Scott Co. prosecutor says school official will resign

Thursday, August 17, 2006

At issue was whether the board member met the state's residency requirement.

Scott County Central school board member Eric Kesler will step down by Friday amid evidence that he didn't meet the state's residency requirement, Scott County Prosecuting Attorney Paul Boyd said Wednesday.

In a faxed, one-sentence statement to the Southeast Missourian, Boyd said he expects Kesler's resignation by the end of business Friday. Boyd also wrote that he would have "no further comment" on the matter.

Boyd's announcement came in response to an initial investigation by the Missouri attorney general's office into the residency issue.

"He has assured us he is going to handle it," John Fougere, a spokesman for Attorney General Jay Nixon, said Wednesday morning, more than six hours before Boyd's announcement.

The issue of Kesler's residency initially was raised in a Southeast Missourian article in June. In July, the Missouri attorney general's office received a written complaint and assigned the case to an investigator.

Kesler's resignation would clear the way for the school board to appoint someone to fill the vacancy until the next school board election, according to state law. At the next election, voters would elect a candidate to fill the remainder of the unexpired term.

Before the appointment can be made, the board must publish a notice in the newspaper advertising the vacancy and stating that interested people must file an application with the secretary of the board of education.

The appointment must be made and voted on in open session, according to the Missouri School Boards' Association.

Under state law, the attorney general's office or the local prosecutor can investigate and decide whether to go to court to disqualify an individual from serving on a local school board.

Kesler, a Scott County farmer, was elected to the school board in April.

School officials said the residency issue surfaced before that election but was never resolved. Superintendent Joby Holland said in June that he stopped looking into the matter after the school district's lawyer told him that he had no legal responsibility to determine whether a school board candidate or member met the state's residency requirement.

Since that public comment, Holland has been silent on the issue.
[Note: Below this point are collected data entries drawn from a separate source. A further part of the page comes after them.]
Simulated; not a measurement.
{"formula": "LaAu2Al4Si", "space_group": "P4/nmm", "property": "relaxed structure and formation energy", "method": {"name": "r²SCAN", "program": "our DFT code", "known_error": "On alloys and other crystals with few anions or none in our tests, it missed measured formation enthalpies by 0.05 eV per atom and volumes by 1.5% on average. Its competing phases and elements may have used one too. Put on one zero, their energies agreed within 0.13 meV per atom in nine of ten, but about one magnetic run in fifty ended in another state."}, "notes": ["A learned potential took the relaxation's first steps, and DFT finished it. No distortion of lower symmetry was looked for, except any that an order of spins or orbitals brings, so the crystal may be unstable against one.", "The values with spin–orbit coupling rest on a further run, with no atom moved. All the others leave it out. In our tests on six compounds, our DFT code and VASP differed by 0.01 eV per atom on average in the coupling's effect on the formation energy.", "The hull is built from a list of measured and predicted phases of these elements, in the same method. Most of those were relaxed by a learned potential and then loosely by DFT, which in a few left the potential's cell as it was.", "In our tests the cohesive energies of 22 transition metals missed by 0.4 eV per atom on average, and a compound carries its elements' errors in proportion.", "The states at the Fermi level are averaged over about 0.1 eV.", "A label such as Au1 counts that element's sites, in the structure's order.", "The formation energy is relative to double hcp La, fcc Au, fcc Al and diamond Si.", "Our list of phases has no other structure of this formula, so none was compared."], "values": {"formation_energy_eV_per_atom": -0.668, "energy_above_hull_meV_per_atom": 0, "cohesive_energy_eV_per_atom": 4.39, "band_gap_eV": 0.0, "states_at_fermi_level_per_eV_per_atom": 0.21, "unenhanced_sommerfeld_coefficient_mJ_per_K2_per_mol_of_atoms": 0.49, "density_g_per_cm3": 7.24, "volume_Å3_per_atom": 19.19, "magnetic_order": "none", "formation_energy_with_spin_orbit_eV_per_atom": -0.7, "band_gap_with_spin_orbit_eV": 0.0, "states_at_fermi_level_with_spin_orbit_per_eV_per_atom": 0.19, "dimensions_of_bonding": 3, "is_polar": false, "nearest_neighbours_Å": {"Au–Si": 2.48, "Au–Al": 2.57, "La–Si": 3.29}, "neighbours": {"La": "4 Si at 3.29 Å, 4 Au at 3.30 Å and 8 Al at 3.43 Å", "Au1": "8 Al at 2.60 Å [cube]", "Au2": "1 Si at 2.48 Å, 4 Al at 2.57 Å and 4 La at 3.30 Å", "Al": "3 Au (1 at 2.57 and 2 at 2.60 Å), 1 Si at 2.60 Å, 5 Al (1 at 2.91, 2 at 3.04 and 2 at 3.06 Å) and 2 La at 3.43 Å", "Si": "1 Au at 2.48 Å, 4 Al at 2.60 Å and 4 La at 3.29 Å"}, "lowest_mixture_of_other_formulas": [{"formula": "LaAu4Al8Si", "space_group": "I4/mmm", "share_of_atoms": 0.673, "formation_energy_eV_per_atom": -0.593, "structure_is_by_analogy": true}, {"formula": "La2Au3Al4Si2", "space_group": "Cmmm", "share_of_atoms": 0.211, "formation_energy_eV_per_atom": -0.77, "structure_is_by_analogy": true}, {"formula": "LaAlSi", "space_group": "I4_1md", "share_of_atoms": 0.115, "formation_energy_eV_per_atom": -0.745, "structure_is_from": "the Materials Project"}], "energy_above_that_mixture_meV_per_atom": -21}, "structure": {"origin_choice": 2, "cell": {"a": 6.103, "c": 8.241}, "sites": [["La", "2a", 0.75, 0.25, 0], ["Au", "2b", 0.75, 0.25, 0.5], ["Au", "2c", 0.25, 0.25, 0.1523], ["Al", "8j", -0.0006, -0.0006, 0.6763], ["Si", "2c", 0.25, 0.25, 0.8516]], "relaxed_in": "r²SCAN", "before_relaxation": {"source": "a calculated one from the Open Quantum Materials Database", "space_group": "P4/nmm", "origin_choice": 2, "cell": {"a": 6.144, "c": 8.253}, "sites": [["La", "2a", 0.75, 0.25, 0], ["Au", "2b", 0.75, 0.25, 0.5], ["Au", "2c", 0.25, 0.25, 0.1519], ["Al", "8j", 0.0003, 0.0003, 0.6776], ["Si", "2c", 0.25, 0.25, 0.8509]]}}, "notes_on_the_results": {"notes": ["The relaxed crystal is itself among the listed phases, one from OQMD.", "No lower state came from starting with parallel spins.", "Its electrons could fill whole bands, but these overlap the next by at least 1.38 eV."]}, "run_times": {"relaxation_and_ground_state": ["The learned potential PET-MAD, first guess at the structure, which DFT may not use (16 atoms): 16 s on 4 vCPUs (AMD EPYC).", "Our DFT code, r²SCAN single point, 5 runs (16 atoms): from 11 s (96 k-points, light settings) to 22 s (294 k-points) on 4 vCPUs, summing to 87 s.", "Our DFT code, r²SCAN relaxation (16 atoms, 150 k-points, 6 steps): 12 s on 16 vCPUs (AMD EPYC).", "Our DFT code, r²SCAN single point with band energies (16 atoms, 150 k-points, bands at 93 k-points): 16 s on 16 vCPUs (AMD EPYC).", "Our DFT code, r²SCAN single point with density of states (16 atoms, 64 k-points, 512-point k-mesh for the density of states): 12 s on 16 vCPUs (AMD EPYC).", "Our DFT code, r²SCAN+SOC single point with density of states (16 atoms, 64 k-points, 512-point k-mesh for the density of states): 31 s on 16 vCPUs (AMD EPYC).", "Together these used 26 vCPU-minutes."]}}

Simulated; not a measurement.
{"formula": "Li2MnUCl8", "space_group": "P2/m", "property": "refractive index and optical absorption", "method": {"name": "r²SCAN+U+rVV10 by independent particles, moved to HSE06's gap, without excitons, local fields, phonons or spin–orbit coupling", "program": "dft", "known_error": "We have no test on magnets, and in our tests on 54 other crystals with direct gaps over 1.2 eV, it missed the refractive index measured below the gap by 3% on average."}, "notes": ["Spin–orbit coupling, which is left out, splits a partly filled f shell, and may change the gap and this spectrum markedly.", "The onsets share the error of HSE06's gap. We have no test on such magnets, and in our tests on four magnetic dioxides of actinides HSE06 missed the measured gap by 0.3 eV on average.", "The remaining notes are on the crystal's structure and ground state.", "A partly filled 5f shell has several states in r²SCAN, and a calculation can end in one that is up to 0.1 eV per atom above the lowest, with another gap and another ranking of the magnetic orders. In our tests against measurement, r²SCAN bound uranium's fluorides and chlorides too strongly, by 0.06 to 0.24 eV per atom, and most at its highest valences.", "The ground state's moments on uranium are the spins alone, without the orbital moments that spin–orbit coupling brings. The real moments on uranium, and their order, may be quite different, or they may vanish.", "r²SCAN puts the filled 5f levels of uranium too high and the empty ones too low, so the real gap may be much wider than r²SCAN's, as it was by 1.5 to 2 eV in our tests of three dioxides.", "With spin–orbit coupling a gap in r²SCAN+U+rVV10 is usually too narrow, so it needn't be nearer the real one than the gap without.", "r²SCAN+U+rVV10 can choose the wrong magnetic order, or give one to a crystal that really has none."], "caution": "The crystal's structure or ground state is in some doubt; see the notes after the results.", "values": {"refractive_index_at_long_wavelengths": 1.77, "electronic_permittivity": 3.14, "refractive_index_at_589_nm": 1.8, "refractive_index_at_589_nm_by_polarisation": {"at 35° from a": 1.77, "along b": 1.81, "at 38° from c": 1.82}, "birefringence_at_long_wavelengths": 0.053, "birefringence_at_589_nm": 0.058, "abbe_number": 37, "onset_of_direct_absorption_at_1_per_μm_eV": 3.16, "onset_above_band_gap_eV": 0.05, "onset_of_direct_absorption_at_10_per_μm_eV": 5.31, "direct_absorption_at_589_nm_per_μm": 0, "efficiency_of_an_ideal_solar_cell_0.5_μm_thick_by_direct_absorption_percent": 0.6}, "structure": {"cell": {"a": 5.942, "b": 7.686, "c": 6.176, "beta": 93.35}, "sites": [["Li", "2i", 0, 0.2189, 0], ["Mn", "1g", 0.5, 0, 0.5], ["U", "1h", 0.5, 0.5, 0.5], ["Cl", "2m", 0.2367, 0, 0.1799], ["Cl", "2n", 0.2225, 0.5, 0.161], ["Cl", "4o", 0.2644, 0.2468, 0.6693]], "relaxed_in": "r²SCAN+U+rVV10 (U = 1.7 eV on Mn)", "starting_structure": "a calculated one from the Alexandria database"}, "ground_state": {"method": "r²SCAN+U+rVV10", "program": "dft", "energy_above_hull_meV_per_atom": 49, "magnetic_order": "antiferromagnetic", "kind_of_order_is_decided_in_this_method": false}, "notes_on_the_results": {"notes": ["Every transition is moved up by 2.00 eV, which makes the least direct gap 3.11 eV, as in HSE06. That is also its band gap.", "The transition across r²SCAN+U+rVV10's least direct gap is forbidden or nearly so: its Kane energy 2|p|²/m is under 0.01 eV. No transition at that point up to 3.0 eV higher has a mean Kane energy of 1 eV.", "Some polarisation reaches 1 per μm at 3.11 eV, and each has done so by 4.44 eV. But they don't all reach it at once until 4.79 eV.", "Up to 10 eV, the mean ε₂, smoothed by 0.1 eV, has peaks of 1.4 at 5.8 eV and 3.1 at 9.0 eV.", "Sunlight (AM1.5G) offers 1.3 mA/cm² above the band gap of 3.11 eV, of which a film 500 nm thick on a mirror, with no reflection at its front, absorbs 0.2. With only the radiative loss of a perfect absorber with that gap, a film's efficiency would be 0.6%. That is as uncertain as the absorption near the edge.", "The shift exceeds the gap that it corrects, so the strength of the absorption near the edge is uncertain. Where that absorption is strong, the index is uncertain too, even at long wavelengths. In a magnet one shift for all transitions is crude, and those within an ion's own shell, which colour many such crystals, are missing. With uranium, spin–orbit coupling could lower the edge by anything from almost nothing to about 1.2 eV, and no value from this spectrum is corrected for that. If p, d or f levels of uranium form a band edge, spin–orbit coupling mixes them, which can brighten a weak or forbidden transition, though not one that parity forbids, and can shrink the spread between polarisations. r²SCAN+U+rVV10 misplaces the f levels of uranium, so the transitions from or to them are unreliable.", "The remaining notes are on the crystal's structure and ground state.", "The magnetic order is undecided, since the lowest states are too close to rank with confidence."]}, "run_times": {"this_property": ["HSE06 single point with band energies, 2 runs (24 atoms, 18 k-points, bands at 6 k-points, spin-polarised): 9.2 to 20 min each on 32 vCPUs (Intel Xeon).", "PBEsol+U single point, 2 runs (24 atoms, 4 k-points, spin-polarised): 15 s to 2.7 min each on 4 vCPUs (Intel Xeon).", "PBEsol+U search for the lowest filling of the orbitals (24 atoms, 4 k-points, spin-polarised, light settings): 77 s on 4 vCPUs (Intel Xeon).", "r²SCAN+U+rVV10 single point with independent-particle optics, 2 runs (24 atoms, 72 k-points, spin-polarised): 1.9 min (1 k-point for the optics, 69 empty bands) and 94 min (138 empty bands, k·p interpolation between the k-points) on 16 vCPUs (Intel Xeon).", "Together these used 42 vCPU-hours."]}}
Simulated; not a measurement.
{"formula": "Y2ScPt9", "space_group": "P4/mmm", "property": "relaxed structure and formation energy", "method": {"name": "r²SCAN", "program": "our DFT code", "known_error": "On alloys and other crystals with few anions or none in our tests, it missed measured formation enthalpies by 0.05 eV per atom and volumes by 1.5% on average. Its competing phases and elements may have used any of our builds. Put on one zero, their energies agreed within 0.13 meV per atom in nine of ten, but about one magnetic run in fifty ended in another state."}, "notes": ["A learned potential took the relaxation's first steps, and DFT finished it. No distortion of lower symmetry was looked for, except any that an order of spins or orbitals brings, so the crystal may be unstable against one.", "The values with spin–orbit coupling rest on a further run, with no atom moved. All the others leave it out. In our tests on six compounds, our DFT code and VASP differed by 0.01 eV per atom on average in the coupling's effect on the formation energy.", "The hull is built from a list of measured and predicted phases of these elements, in the same method. Most of those were relaxed by a learned potential and then loosely by DFT, which in a few left the potential's cell as it was.", "In our tests the cohesive energies of 22 transition metals missed by 0.4 eV per atom on average, and a compound carries its elements' errors in proportion.", "The states at the Fermi level are averaged over about 0.1 eV.", "A label such as Pt1 counts that element's sites, in the structure's order.", "The formation energy is relative to hcp Y (ferromagnetic in r²SCAN, unlike the real metal; the moments lower that metal by about 40 meV per Y atom), hcp Sc (ferromagnetic in r²SCAN, unlike the real metal; the moments lower that metal by about 40 meV per Sc atom) and fcc Pt.", "Our list of phases has no other structure of this formula, so none was compared."], "structure": {"cell": {"a": 4.059, "c": 12.168}, "sites": [["Y", "2g", 0, 0, 0.3304], ["Sc", "1a", 0, 0, 0], ["Pt", "1c", 0.5, 0.5, 0], ["Pt", "2e", 0, 0.5, 0.5], ["Pt", "2h", 0.5, 0.5, 0.3296], ["Pt", "4i", 0, 0.5, 0.1586]], "relaxed_in": "r²SCAN", "before_relaxation": {"source": "a calculated one from the Alexandria database", "space_group": "P4/mmm", "cell": {"a": 4.089, "c": 12.256}, "sites": [["Y", "2g", 0, 0, 0.3305], ["Sc", "1a", 0, 0, 0], ["Pt", "1c", 0.5, 0.5, 0], ["Pt", "2e", 0, 0.5, 0.5], ["Pt", "2h", 0.5, 0.5, 0.3295], ["Pt", "4i", 0, 0.5, 0.1586]]}}, "values": {"formation_energy_eV_per_atom": -1.072, "energy_above_hull_meV_per_atom": 5, "cohesive_energy_eV_per_atom": 6.35, "band_gap_eV": 0.0, "states_at_fermi_level_per_eV_per_atom": 0.74, "unenhanced_sommerfeld_coefficient_mJ_per_K2_per_mol_of_atoms": 1.75, "density_g_per_cm3": 16.39, "volume_Å3_per_atom": 16.71, "magnetic_order": "none", "formation_energy_with_spin_orbit_eV_per_atom": -1.031, "band_gap_with_spin_orbit_eV": 0.0, "states_at_fermi_level_with_spin_orbit_per_eV_per_atom": 0.76, "dimensions_of_bonding": 3, "is_polar": false, "nearest_neighbours_Å": {"Pt–Pt": 2.8, "Sc–Pt": 2.8, "Y–Pt": 2.87}, "neighbours": {"Y": "12 Pt (4 at 2.87, 4 at 2.89 and 4 at 2.91 Å) [cuboctahedron]", "Sc": "12 Pt (8 at 2.80 and 4 at 2.87 Å) [cuboctahedron]", "Pt1": "8 Pt at 2.80 Å and 4 Sc at 2.87 Å [cuboctahedron]", "Pt2": "8 Pt (4 at 2.87 and 4 at 2.90 Å) and 4 Y at 2.89 Å [cuboctahedron]", "Pt3": "4 Y at 2.87 Å and 8 Pt (4 at 2.90 and 4 at 2.91 Å) [cuboctahedron]", "Pt4": "2 Sc at 2.80 Å, 8 Pt (2 at 2.80, 4 at 2.87 and 2 at 2.91 Å) and 2 Y at 2.91 Å [cuboctahedron]"}, "lowest_mixture_of_other_formulas": [{"formula": "YPt3", "space_group": "Pm-3m", "share_of_atoms": 0.667, "formation_energy_eV_per_atom": -1.057, "structure_is_from": "the Materials Project"}, {"formula": "ScPt3", "space_group": "Pm-3m", "share_of_atoms": 0.333, "formation_energy_eV_per_atom": -1.119, "structure_is_from": "the Materials Project"}], "energy_above_that_mixture_meV_per_atom": 5}, "notes_on_the_results": {"notes": ["The relaxed crystal is itself among the listed phases, one from Alexandria.", "No lower state came from starting with parallel or opposed spins."]}, "run_times": {"relaxation_and_ground_state": ["The learned potential PET-MAD, first guess at the structure, which DFT may not use (12 atoms): 18 s on 4 vCPUs (Intel Xeon).", "Our DFT code, r²SCAN single point, 14 runs (12 atoms): from 11 s (144 k-points, light settings) to 36 s (144 k-points, spin-polarised, light settings) on 4 vCPUs (AMD EPYC), summing to 4.8 min.", "Our DFT code, r²SCAN relaxation (12 atoms, 243 k-points, 5 steps): 12 s on 16 vCPUs (AMD EPYC).", "Our DFT code, r²SCAN single point with band energies (12 atoms, 256 k-points, bands at 130 k-points): 10 s on 16 vCPUs (AMD EPYC).", "Our DFT code, r²SCAN single point with density of states (12 atoms, 147 k-points, 1,176-point k-mesh for the density of states): 11 s on 16 vCPUs (AMD EPYC).", "Our DFT code, r²SCAN+SOC single point with density of states (12 atoms, 147 k-points, 1,176-point k-mesh for the density of states): 35 s on 16 vCPUs (AMD EPYC).", "Together these used 39 vCPU-minutes."]}}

He hasn't returned repeated telephone calls to his office and home.

Neither has Kesler, who has remained publicly silent on the issue.

State law requires school board members to reside within the boundaries of their school district.

County tax records for 2005 show that Kesler paid his real estate taxes to the neighboring Oran School District but personal property taxes on his vehicles to the Scott County Central School District.

An anonymous letter to the Southeast Missourian claimed Kesler's home is in the Oran School District but less than a mile from the Scott County Central boundary.

A telephone directory lists Kesler and his wife, Kim, as living at 728 Scott County Highway 447. Their mailing address has an Oran ZIP code.